The Luce Foundation is proud to support the Montclair Art Museum’s new efforts to strengthen the voices of Indigenous people in the presentation of its Native art collection by making collaboration with Native artists, scholars, and communities part of the curatorial process.
Montclair Art Museum (MAM) announced that it has received a grant in the amount of $320,000 from the Henry Luce Foundation to support a project to develop new strategies for the presentation of MAM’s collection of the Native Art of North America in its Rand Gallery and throughout the Museum. This award is the Museum’s largest ever one-time foundation grant.
With key goals to engage current, innovative ideas about Indigenous communities with art museum collections and exhibitions, this project seeks to indigenize the curatorial process, making decisions collaboratively from the start.
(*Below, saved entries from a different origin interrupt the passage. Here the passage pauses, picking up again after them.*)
Relaxed structures: In3Ga4AsSb6

One point defect at a time was put into In3Ga4AsSb6: Ga-on-In antisite (site 3 of 3); Sb vacancy (site 2 of 6). The perfect cell has 28 atoms. Its lattice was held, and the atoms relaxed.

In3Ga4AsSb6 (P1), relaxed in r2SCAN (our DFT code):
28
Lattice="-7.316 2.2088 -0.0047 0 8.8352 0 1.3217 -4.4176 -13.2137" pbc="T T T"
Sb -1.389 0 -12.925
Sb -1.389 4.417 -12.925
In -2.026 -2.208 -11.335
In -2.026 2.209 -11.335
Sb -4.754 2.208 -10.706
Sb -4.754 6.626 -10.706
Ga -5.347 0 -9.332
Ga -5.347 4.418 -9.332
Sb -0.625 -2.209 -8.894
Sb -0.625 2.209 -8.894
In -1.332 0.001 -7.329
In -1.332 4.418 -7.329
Sb -4.158 0 -6.956
Sb -4.158 4.417 -6.956
Ga -4.845 2.209 -5.605
Ga -4.845 6.627 -5.605
As 0.038 -0.001 -5.05
As 0.038 4.417 -5.05
Ga -0.591 2.209 -3.893
Ga -0.591 6.627 -3.893
Sb -3.252 2.209 -3.436
Sb -3.252 6.626 -3.436
Ga -3.902 4.418 -2.071
Ga -3.902 8.836 -2.071
Sb -6.517 4.417 -1.628
Sb -6.517 8.835 -1.628
In -7.248 2.209 -0.067
In -7.248 6.626 -0.067

In3Ga4AsSb6 (P1), relaxed in PBEsol (our DFT code):
28
Lattice="-7.2881 2.1995 -0.0066 0 8.7978 0 1.3131 -4.3989 -13.1559" pbc="T T T"
Sb -1.385 0 -12.869
Sb -1.385 4.399 -12.869
In -2.021 -2.199 -11.283
In -2.021 2.2 -11.283
Sb -4.738 2.199 -10.664
Sb -4.738 6.598 -10.664
Ga -5.325 0 -9.292
Ga -5.325 4.399 -9.292
Sb -0.624 -2.199 -8.856
Sb -0.624 2.2 -8.856
In -1.331 0.001 -7.293
In -1.331 4.4 -7.293
Sb -4.14 0 -6.925
Sb -4.14 4.399 -6.925
Ga -4.829 2.2 -5.58
Ga -4.829 6.599 -5.58
As 0.033 -0.001 -5.026
As 0.033 4.398 -5.026
Ga -0.593 2.2 -3.882
Ga -0.593 6.599 -3.882
Sb -3.241 2.2 -3.425
Sb -3.241 6.598 -3.425
Ga -3.889 4.4 -2.064
Ga -3.889 8.799 -2.064
Sb -6.495 4.398 -1.625
Sb -6.495 8.797 -1.625
In -7.219 2.199 -0.068
In -7.219 6.598 -0.068

In3Ga4AsSb6 (P1), relaxed in N12 (VASP):
28
Lattice="-7.297 2.2015 -0.0048 0 8.8059 0 1.318 -4.4029 -13.1717" pbc="T T T"
Sb -1.382 -0.002 -12.879
Sb -1.382 4.401 -12.879
In -2.022 -2.203 -11.295
In -2.022 2.2 -11.295
Sb -4.74 2.199 -10.678
Sb -4.74 6.602 -10.678
Ga -5.333 -0.002 -9.304
Ga -5.333 4.4 -9.304
Sb -0.623 -2.203 -8.866
Sb -0.623 2.2 -8.866
In -1.328 0 -7.304
In -1.328 4.403 -7.304
Sb -4.142 0.002 -6.935
Sb -4.142 4.405 -6.935
Ga -4.832 2.205 -5.586
Ga -4.832 6.608 -5.586
As 0.036 0.001 -5.039
As 0.036 4.404 -5.039
Ga -0.592 2.205 -3.887
Ga -0.592 6.608 -3.887
Sb -3.246 2.204 -3.424
Sb -3.246 6.607 -3.424
Ga -3.895 4.406 -2.058
Ga -3.895 8.809 -2.058
Sb -6.504 4.401 -1.623
Sb -6.504 8.804 -1.623
In -7.23 2.2 -0.068
In -7.23 6.602 -0.068

A neutral Ga-on-In antisite (site 3 of 3) in In3Ga4AsSb6 (P1), 28-atom cell, relaxed in r2SCAN (our DFT code):
28
Lattice="-7.316 2.2088 -0.0047 0 8.8352 0 1.3217 -4.4176 -13.2137" pbc="T T T"
Sb -1.428 -0.09 -12.844
Sb -1.408 4.505 -12.833
Ga -2.027 -2.21 -11.345
In -2.014 2.208 -11.33
Sb -4.741 2.209 -10.706
Sb -4.618 6.627 -10.741
Ga -5.342 -0.021 -9.365
Ga -5.302 4.439 -9.343
Sb -0.659 -2.223 -9.038
Sb -0.588 2.224 -8.903
In -1.323 -0.025 -7.395
In -1.329 4.445 -7.364
Sb -4.16 -0.008 -6.972
Sb -4.148 4.424 -6.944
Ga -4.847 2.202 -5.609
Ga -4.837 6.634 -5.575
As 0.024 -0.015 -5.086
As 0.029 4.431 -5.068
Ga -0.607 2.205 -3.922
Ga -0.6 6.631 -3.89
Sb -3.268 2.201 -3.427
Sb -3.258 6.632 -3.376
Ga -3.906 4.398 -2.029
Ga -3.916 8.855 -2.005
Sb -6.533 4.417 -1.645
Sb -6.552 8.836 -1.603
In -7.281 6.607 -0.052
In -7.257 2.23 -0.044

A neutral Ga-on-In antisite (site 3 of 3) in In3Ga4AsSb6 (P1), 28-atom cell, relaxed in PBEsol (our DFT code):
28
Lattice="-7.2881 2.1995 -0.0066 0 8.7978 0 1.3131 -4.3989 -13.1559" pbc="T T T"
Sb -1.423 -0.09 -12.789
Sb -1.403 4.487 -12.778
Ga -2.021 -2.2 -11.292
In -2.009 2.199 -11.281
Sb -4.727 2.199 -10.662
Sb -4.604 6.599 -10.698
Ga -5.322 -0.022 -9.324
Ga -5.283 4.422 -9.305
Sb -0.659 -2.215 -8.997
Sb -0.59 2.215 -8.865
In -1.321 -0.025 -7.361
In -1.327 4.427 -7.328
Sb -4.141 -0.008 -6.941
Sb -4.132 4.406 -6.914
Ga -4.831 2.192 -5.587
Ga -4.821 6.606 -5.551
As 0.019 -0.015 -5.063
As 0.025 4.412 -5.044
Ga -0.609 2.196 -3.91
Ga -0.602 6.603 -3.876
Sb -3.257 2.192 -3.416
Sb -3.247 6.605 -3.364
Ga -3.891 4.38 -2.022
Ga -3.901 8.817 -1.998
Sb -6.509 4.398 -1.642
Sb -6.528 8.798 -1.598
In -7.252 6.578 -0.053
In -7.228 2.22 -0.045

A neutral Ga-on-In antisite (site 3 of 3) in In3Ga4AsSb6 (P1), 28-atom cell, relaxed in N12 (VASP):
28
Lattice="-7.297 2.2015 -0.0048 0 8.8059 0 1.318 -4.4029 -13.1717" pbc="T T T"
Sb -1.421 -0.089 -12.799
Sb -1.4 4.489 -12.79
Ga -2.024 -2.203 -11.305
In -2.01 2.201 -11.292
Sb -4.728 2.2 -10.677
Sb -4.609 6.605 -10.711
Ga -5.331 -0.021 -9.336
Ga -5.287 4.424 -9.315
Sb -0.659 -2.215 -9.004
Sb -0.587 2.215 -8.876
In -1.318 -0.024 -7.368
In -1.323 4.428 -7.34
Sb -4.144 -0.007 -6.951
Sb -4.132 4.409 -6.924
Ga -4.833 2.195 -5.591
Ga -4.826 6.612 -5.56
As 0.023 -0.013 -5.073
As 0.028 4.417 -5.056
Ga -0.606 2.2 -3.914
Ga -0.6 6.611 -3.88
Sb -3.261 2.195 -3.414
Sb -3.252 6.61 -3.368
Ga -3.898 4.386 -2.018
Ga -3.906 8.824 -1.997
Sb -6.519 4.403 -1.638
Sb -6.536 8.805 -1.597
In -7.265 6.585 -0.052
In -7.239 2.221 -0.046

A neutral Sb vacancy (site 2 of 6) in In3Ga4AsSb6 (P1), 28-atom cell, relaxed in r2SCAN (our DFT code):
27
Lattice="-7.316 2.2088 -0.0047 0 8.8352 0 1.3217 -4.4176 -13.2137" pbc="T T T"
In -5.85 -2.221 -13.211
Sb -1.407 -0.1 -12.808
Sb -1.323 4.652 -12.698
In -2.02 2.26 -11.436
Sb -4.771 2.205 -10.742
Sb -4.434 6.649 -10.715
In -1.321 -2.048 -10.58
Ga -5.726 -0.076 -9.6
Ga -5.301 4.48 -9.434
Sb -0.604 2.191 -8.975
In -1.485 -0.264 -7.675
Sb -4.401 -0.02 -7.164
In -1.426 4.206 -7.209
Sb -4.233 4.438 -6.962
Ga -4.903 2.155 -5.657
Ga -4.829 6.686 -5.578
As -0.073 -0.047 -5.261
As 0.041 4.436 -5.029
Ga -0.636 2.151 -3.962
Ga -0.602 6.681 -3.916
Sb -3.295 2.207 -3.462
Sb -3.245 6.665 -3.335
Ga -3.927 4.392 -2.02
Ga -3.836 8.915 -1.925
Sb -6.558 4.409 -1.652
Sb -6.492 8.875 -1.653
In -7.291 6.681 -0.115

A neutral Sb vacancy (site 2 of 6) in In3Ga4AsSb6 (P1), 28-atom cell, relaxed in PBEsol (our DFT code):
27
Lattice="-7.2881 2.1995 -0.0066 0 8.7978 0 1.3131 -4.3989 -13.1559" pbc="T T T"
In -5.857 -2.204 -13.155
Sb -1.424 -0.148 -12.728
Sb -1.346 4.674 -12.605
In -2.012 2.241 -11.405
Sb -4.757 2.168 -10.688
Sb -4.384 6.612 -10.696
In -1.29 -2.033 -10.432
Ga -5.709 -0.116 -9.554
Ga -5.276 4.459 -9.413
Sb -0.6 2.189 -8.951
In -1.483 -0.25 -7.652
In -1.401 4.254 -7.229
Sb -4.377 -0.028 -7.141
Sb -4.206 4.427 -6.943
Ga -4.876 2.149 -5.648
Ga -4.802 6.656 -5.544
As -0.075 -0.049 -5.258
As 0.04 4.422 -5.019
Ga -0.642 2.145 -3.972
Ga -0.601 6.65 -3.906
Sb -3.29 2.196 -3.453
Sb -3.233 6.637 -3.302
Ga -3.919 4.365 -2.004
Ga -3.824 8.884 -1.898
Sb -6.548 4.394 -1.657
Sb -6.48 8.837 -1.64
In 0.008 4.446 -0.099

A neutral Sb vacancy (site 2 of 6) in In3Ga4AsSb6 (P1), 28-atom cell, relaxed in N12 (VASP):
27
Lattice="-7.297 2.2015 -0.0048 0 8.8059 0 1.318 -4.4029 -13.1717" pbc="T T T"
Sb -1.429 -0.147 -12.77
Sb -1.346 4.608 -12.688
In -2.01 2.219 -11.414
Sb -4.76 2.205 -10.711
Sb -4.442 6.618 -10.698
In -1.346 -2.113 -10.574
Ga -5.66 -0.064 -9.541
Ga -5.295 4.464 -9.402
Sb -0.607 2.194 -8.955
In -1.435 -0.216 -7.572
In -1.409 4.243 -7.217
Sb -4.359 -0.021 -7.124
Sb -4.211 4.426 -6.95
Ga -4.87 2.156 -5.638
Ga -4.824 6.653 -5.567
As -0.041 -0.03 -5.2
As 0.036 4.425 -5.022
Ga -0.63 2.155 -3.939
Ga -0.602 6.655 -3.901
Sb -3.284 2.203 -3.447
Sb -3.244 6.643 -3.343
Ga -3.917 4.385 -2.023
Ga -3.847 8.874 -1.941
Sb -6.536 4.417 -1.634
Sb -6.492 8.845 -1.636
In -0.002 4.459 -0.096
In -7.177 2.207 -0.018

The grant will fund the necessary project personnel, honoraria, and travel expenses to develop and execute key principal activities of an Advisory Board for Native American Art, a Project Curator of Native American Art, and two scholarly assemblies over a three year period.
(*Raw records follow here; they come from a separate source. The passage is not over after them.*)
Relaxed structures: HfTa4VC4

One point defect at a time was put into HfTa4VC4: C vacancy (next to 2 Hf, 3 Ta and 1 V); Ta vacancy (site 1 of 2); C interstitial. The perfect cell has 30 atoms. Its lattice was held, and the atoms relaxed.

A neutral C vacancy (next to 2 Hf, 3 Ta and 1 V) in HfTa4VC4 (P2/m), 30-atom cell, relaxed in r2SCAN:
29
Lattice="5.4213 -3.133 0.0037 -1.8022 3.133 7.4171 -5.4213 -6.2659 -0.0037" pbc="T T T"
V -2.703 -7.807 0.048
V 2.713 -4.717 0.023
Hf 5.408 -3.137 0.004
C -0.95 -7.82 1.331
C -3.553 -6.266 1.281
C 1.881 -6.28 1.278
C 1.867 -3.135 1.294
C -0.935 -1.577 1.327
Ta -4.488 -4.691 2.44
Ta -1.825 -6.279 2.54
Ta 0.995 -4.716 2.519
Ta -1.789 -3.165 2.498
Ta 3.617 -3.138 2.513
Ta 0.91 -1.589 2.472
Ta -2.733 -4.685 4.948
Ta -5.425 -3.134 4.908
Ta 0.012 -3.121 4.899
Ta -2.728 -1.562 4.94
Ta 2.688 -1.568 4.926
Ta 0.024 0.007 4.914
C -0.874 -4.68 6.108
C -3.67 -3.11 6.142
C -0.859 -1.561 6.089
C -3.658 -0.007 6.137
C 1.771 0 6.127
C -0.882 1.549 6.103
V -4.618 -1.557 7.303
Hf -1.795 -3.125 7.416
Hf -1.777 0.015 7.403

A neutral C vacancy (next to 2 Hf, 3 Ta and 1 V) in HfTa4VC4 (P2/m), 30-atom cell, relaxed in PBEsol (doubtful: it relaxed to a cell whose proportions differ from the given one's by over 8%):
29
Lattice="5.3912 -3.1161 0.0034 -1.7924 3.1161 7.3693 -5.3912 -6.2321 -0.0034" pbc="T T T"
V -2.69 -7.767 0.035
Hf 0.006 -6.222 0.001
V 2.699 -4.693 0.021
Hf 5.378 -3.118 0.004
C -0.947 -7.777 1.319
C -3.53 -6.229 1.265
C 1.873 -6.246 1.263
C 1.859 -3.12 1.278
C -0.934 -1.569 1.317
Ta -4.463 -4.666 2.42
Ta 0.911 -1.577 2.447
Ta -1.81 -6.24 2.522
Ta 0.991 -4.692 2.497
Ta -1.774 -3.153 2.481
Ta 3.599 -3.121 2.497
Ta -2.72 -4.659 4.922
Ta -5.398 -3.116 4.876
Ta 0.01 -3.105 4.865
Ta -2.715 -1.554 4.916
Ta 2.67 -1.56 4.904
Ta 0.022 0.007 4.882
C -0.869 -4.654 6.07
C -3.654 -3.094 6.109
C -0.851 -1.553 6.054
C -3.641 -0.008 6.105
C 1.755 0 6.097
C -0.873 1.542 6.068
V -4.593 -1.549 7.26
Hf -1.769 0.012 7.359

A neutral Ta vacancy (site 1 of 2) in HfTa4VC4 (P2/m), 30-atom cell, relaxed in r2SCAN:
29
Lattice="5.4213 -3.133 0.0037 -1.8022 3.133 7.4171 -5.4213 -6.2659 -0.0037" pbc="T T T"
Hf -5.417 -6.251 0.029
Hf -0.02 -6.285 0.019
V -2.705 -4.705 0.004
V 2.701 -1.58 0.012
C -0.953 -7.825 1.326
C -3.553 -6.265 1.272
C 1.842 -6.276 1.303
C -0.929 -4.69 1.317
C 1.87 -3.109 1.297
C -0.937 -1.575 1.321
Ta -1.817 -6.257 2.527
Ta -4.493 -4.695 2.472
Ta 0.917 -4.701 2.458
Ta -1.803 -3.121 2.496
Ta 3.62 -3.136 2.513
Ta 0.928 -1.546 2.467
Ta -5.43 -3.177 4.928
Ta -0.01 -3.113 4.94
Ta -2.796 -4.759 4.953
Ta -2.678 -1.574 4.96
Ta 2.698 -1.53 4.969
C -0.862 -4.699 6.062
C -3.66 -3.133 6.11
C -0.869 -1.604 6.079
C -3.642 0.009 6.108
C 1.761 -0.023 6.141
C -0.89 1.607 6.077
V 0.922 -1.549 7.383
Hf -1.755 0.008 7.377

A neutral Ta vacancy (site 1 of 2) in HfTa4VC4 (P2/m), 30-atom cell, relaxed in PBEsol (doubtful: it relaxed to a cell whose proportions differ from the given one's by over 8%):
29
Lattice="5.3912 -3.1161 0.0034 -1.7924 3.1161 7.3693 -5.3912 -6.2321 -0.0034" pbc="T T T"
Hf -5.391 -6.219 0.03
Hf -0.016 -6.249 0.019
V 2.686 -1.567 0.005
C -0.949 -7.785 1.315
C -3.535 -6.232 1.258
C 1.838 -6.24 1.282
C -0.927 -4.666 1.306
C 1.864 -3.097 1.28
C -0.934 -1.566 1.314
Ta 0.913 -4.677 2.441
Ta 0.928 -1.546 2.447
Ta -1.807 -6.225 2.505
Ta -4.464 -4.667 2.451
Ta -1.794 -3.109 2.483
Ta 3.599 -3.119 2.5
Ta -2.775 -4.729 4.927
Ta -5.401 -3.153 4.893
Ta -0.009 -3.096 4.907
Ta -2.665 -1.567 4.936
Ta 2.678 -1.516 4.947
C -0.855 -4.674 6.027
C -0.851 -1.58 6.036
C -0.873 1.584 6.031
C -3.644 -3.114 6.079
C -3.628 0.007 6.081
C 1.732 -0.019 6.1
V 0.912 -1.549 7.348
Hf -1.751 0.007 7.338
V -4.483 -1.561 7.367

A neutral C interstitial in HfTa4VC4 (P2/m), 30-atom cell, relaxed in r2SCAN:
{"group": "P-1", "cell": {"a": 6.261, "b": 8.251, "c": 8.286, "alpha": 98.32, "beta": 100.84, "gamma": 112.25}, "sites": [["C", "1c", 0, 0.5, 0], ["C", "2i", 0.0103, 0.8282, 0.4106], ["C", "2i", 0.1526, 0.1804, 0.2653], ["C", "2i", 0.1959, 0.8372, 0.0707], ["C", "2i", 0.3236, 0.173, 0.9256], ["C", "2i", 0.3426, 0.8234, 0.7396], ["C", "2i", 0.4817, 0.1786, 0.5969], ["Hf", "1a", 0, 0, 0], ["Hf", "2i", 0.3346, 0.0017, 0.3342], ["Ta", "2i", 0.0377, 0.6642, 0.8147], ["Ta", "2i", 0.127, 0.3316, 0.8517], ["Ta", "2i", 0.2005, 0.6643, 0.4804], ["Ta", "2i", 0.2956, 0.3365, 0.5207], ["Ta", "2i", 0.3686, 0.6649, 0.1456], ["Ta", "2i", 0.4673, 0.3381, 0.1844], ["V", "1d", 0.5, 0, 0], ["V", "2i", 0.1665, 0, 0.6667]]}

A neutral C interstitial in HfTa4VC4 (P2/m), 30-atom cell, relaxed in PBEsol (doubtful: it relaxed to a cell whose proportions differ from the given one's by over 8%):
{"group": "P-1", "cell": {"a": 6.227, "b": 8.199, "c": 8.24, "alpha": 98.32, "beta": 100.83, "gamma": 112.27}, "sites": [["C", "1c", 0, 0.5, 0], ["C", "2i", 0.0104, 0.8291, 0.411], ["C", "2i", 0.1521, 0.1799, 0.2654], ["C", "2i", 0.1956, 0.8363, 0.0704], ["C", "2i", 0.3234, 0.1717, 0.9253], ["C", "2i", 0.3431, 0.8247, 0.74], ["C", "2i", 0.481, 0.1781, 0.597], ["Hf", "1a", 0, 0, 0], ["Hf", "2i", 0.3345, 0.0015, 0.3343], ["Ta", "2i", 0.0377, 0.6644, 0.8147], ["Ta", "2i", 0.1266, 0.3303, 0.8514], ["Ta", "2i", 0.201, 0.6653, 0.481], ["Ta", "2i", 0.296, 0.3369, 0.5208], ["Ta", "2i", 0.3693, 0.6652, 0.1459], ["Ta", "2i", 0.4666, 0.3367, 0.1843], ["V", "1d", 0.5, 0, 0], ["V", "2i", 0.1663, 0, 0.6665]]}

“We are so grateful to the Henry Luce Foundation for making it possible to realize what has been our longtime dream and goal of collaboratively engaging Indigenous artists, scholars, and communities with innovative plans for the museum’s collection and exhibitions,” said Chief Curator Gail Stavitsky. “I look forward to working closely with the Advisory Board members and the future Curator of Native American Art, who will bring current thinking and new strategies to the process of creating new, more dynamic, more ethical and fully realized presentations of the Museum’s collection that feature the perspectives and voices of their Native creators.”